Trump predicted that the spill is “probably going to kill the fish, kill everything,” he said. “And it was totally their mistake.”

The EPA will face even more anger when Congress returns to Washington in September. Lawmakers with authority over the EPA acted quickly to hold the agency accountable.

“This has and will continue to lead to significant economic damage to local businesses, farmers, tribes, and residents,” said Sen. Jim Inhofe (R-Okla.), chairman of the Environment and Public Works Committee.

Inhofe will hold a hearing on the incident and the EPA’s response when Congress returns, his spokeswoman Donelle Harder said.

The House Oversight Committee, chaired by Rep. Jason Chaffetz (R-Utah) is investigating, and requested that the EPA’s Inspector General launch a probe as well.

Jeffrey Lagda, a spokesman for EPA Inspector General Arthur Elkins, said the office has launched an inquiry, though the scope and process have yet to be determined.

The EPA started response efforts within a day of the spill, including testing the Animas River, the San Juan River into which it flows, getting safe water for residents and businesses and other efforts.

But leaders complained that the EPA was not being transparent enough and not doing enough to help the area cope.

That led McCarthy to travel to the area on Aug. 12 to face local, state and tribal leaders, residents, journalists and others to assure them the EPA was taking its duties seriously.

She apologized repeatedly for the spill and said internal and external investigations would, hopefully, prevent future repeats.

“It is not a ‘trust me’ situation,” she said on her first days there. “People know that EPA had an incident occur, they want to have fresh eyes that are independent of EPA on it, and I want those fresh eyes as much as you do.”

The spill has cleared from the river near the site of the incident, and downstream communities are seeing pollutant levels dropping quickly, the EPA said.

The EPA, though, could face litigation those affected by the spill and its aftermath.
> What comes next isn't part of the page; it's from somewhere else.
10.85, 31.18], [-5.19, 4.51, 42.78], [1.73, 6.59, 41.61], [1.73, 10.03, 41.0], [3.46, 8.1, 40.56], [-5.18, 5.25, 39.62], [1.73, 7.64, 38.67], [1.73, 10.9, 37.83], [3.46, 9.03, 37.37], [-5.18, 6.22, 36.55], [1.74, 8.58, 35.52], [-6.91, 5.73, 34.72], [-5.16, 3.87, 34.23], [1.74, 7.16, 33.42], [1.76, 9.51, 32.4], [3.49, 6.68, 31.62], [-5.12, 4.78, 31.17], [-1.73, 4.51, 42.78], [5.19, 6.59, 41.61], [-3.45, 3.92, 41.0], [-1.73, 1.99, 40.56], [-1.73, 5.25, 39.62], [5.19, 7.64, 38.67], [-3.45, 4.79, 37.83], [-1.73, 2.92, 37.37], [-1.73, 6.22, 36.55], [-3.45, 2.47, 35.53], [-3.45, 5.74, 34.71], [-1.72, 3.88, 34.24], [5.2, 7.16, 33.42], [-3.42, 3.39, 32.39], [6.94, 6.5, 31.7], [-1.68, 4.85, 31.16], [5.18, 4.51, 42.78], [-5.18, 6.59, 41.61], [3.46, 3.92, 41.0], [-3.45, 8.1, 40.56], [5.18, 5.25, 39.62], [-5.18, 7.64, 38.67], [3.46, 4.79, 37.83], [-3.46, 9.03, 37.37], [5.18, 6.22, 36.55], [3.45, 2.47, 35.53], [3.45, 5.74, 34.71], [5.16, 3.87, 34.23], [-5.2, 7.16, 33.42], [3.42, 3.39, 32.39], [-3.48, 6.68, 31.62], [5.12, 4.78, 31.17], [1.72, 4.51, 42.78], [0.0, 0.48, 41.61], [0.0, 3.92, 41.0], [1.73, 1.99, 40.56], [1.73, 5.25, 39.62], [0.0, 1.53, 38.67], [0.0, 4.79, 37.83], [1.73, 2.92, 37.37], [1.73, 6.22, 36.55], [0.0, 2.46, 35.53], [0.0, 5.75, 34.71], [1.72, 3.88, 34.24], [0.0, 1.06, 33.42], [0.0, 3.48, 32.44], [-6.94, 6.5, 31.7], [1.68, 4.85, 31.16]], "largest_force_eV_per_A": 0.032}, "notes_on_the_results": {"warnings": ["The Fermi level has reached r²SCAN's own conduction band, whose carriers hold it back, so the barriers are less sure. The edges are read just behind the relaxed atoms.", "The crystals have begun to react or mix, and the values include that. These atoms have lost at least half of their shortest bonds to their own crystal, and are bonded to the other: 1 Ga of GaSb (from Sb to P)."]}, "run_times": ["structure search with the learned potential PET-MAD and D3 (168 atoms): 257 s on 16 vCPUs (AMD EPYC).", "r²SCAN+rVV10 potentials and edges of a bulk crystal in our DFT code (2 atoms): 4 s on 16 vCPUs (AMD EPYC).", "HSE06 band edges of a bulk crystal in our DFT code (2 atoms): 8 s on 16 vCPUs (AMD EPYC).", "r²SCAN+rVV10 relaxation of a slab in our DFT code, 5 runs (80 to 168 atoms): 62 to 655 s each on 16 vCPUs (AMD EPYC, Intel Xeon).", "r²SCAN+rVV10 single point of a slab in our DFT code, 2 runs (168 atoms): 360 to 412 s each on 60 vCPUs (Intel Xeon).", "r²SCAN+rVV10 single point of a slab in our DFT code, 3 runs (80 to 88 atoms): 65 to 189 s each on 16 vCPUs (AMD EPYC)."]}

Justin Pidot, an environmental law professor at the University of Denver who used to work at the Justice Department, said that local communities, business and individuals would have a tough time suing the EPA. But he cautioned that the agency’s actions in the days following the spill are critical to its liability.

“If the government engages in a pretty robust effort to address the problems, compensates those who have been injured and restores the environment to the extent practical … I don’t think a judge would be all that sympathetic” to a plaintiff, he said.

The public relations effort might be more difficult.

“This has been a political and media firestorm,” Pidot said. “Obviously, EPA is already under a ton of scrutiny, especially by conservative lawmakers, and this ramps up the pressure.”

Pidot is hopeful that this spill could bring attention to the thousands of abandoned mines in the West and the waste ponds accompanying them.

“There are seriously environmental time bombs waiting to go off,” he said.

While being careful not to understate the EPA’s responsibility for the spill, environmental groups have also used it as an opportunity to highlight the problems of abandoned mines and mining laws that they say go soft on companies.

“The antiquated nature of the law has allowed mining companies to create pollution and walk away, and the failure to reform it has left us without a steady stream of funding to clean up these old mine sites,” said Lauren Pagel, policy director at Earthworks.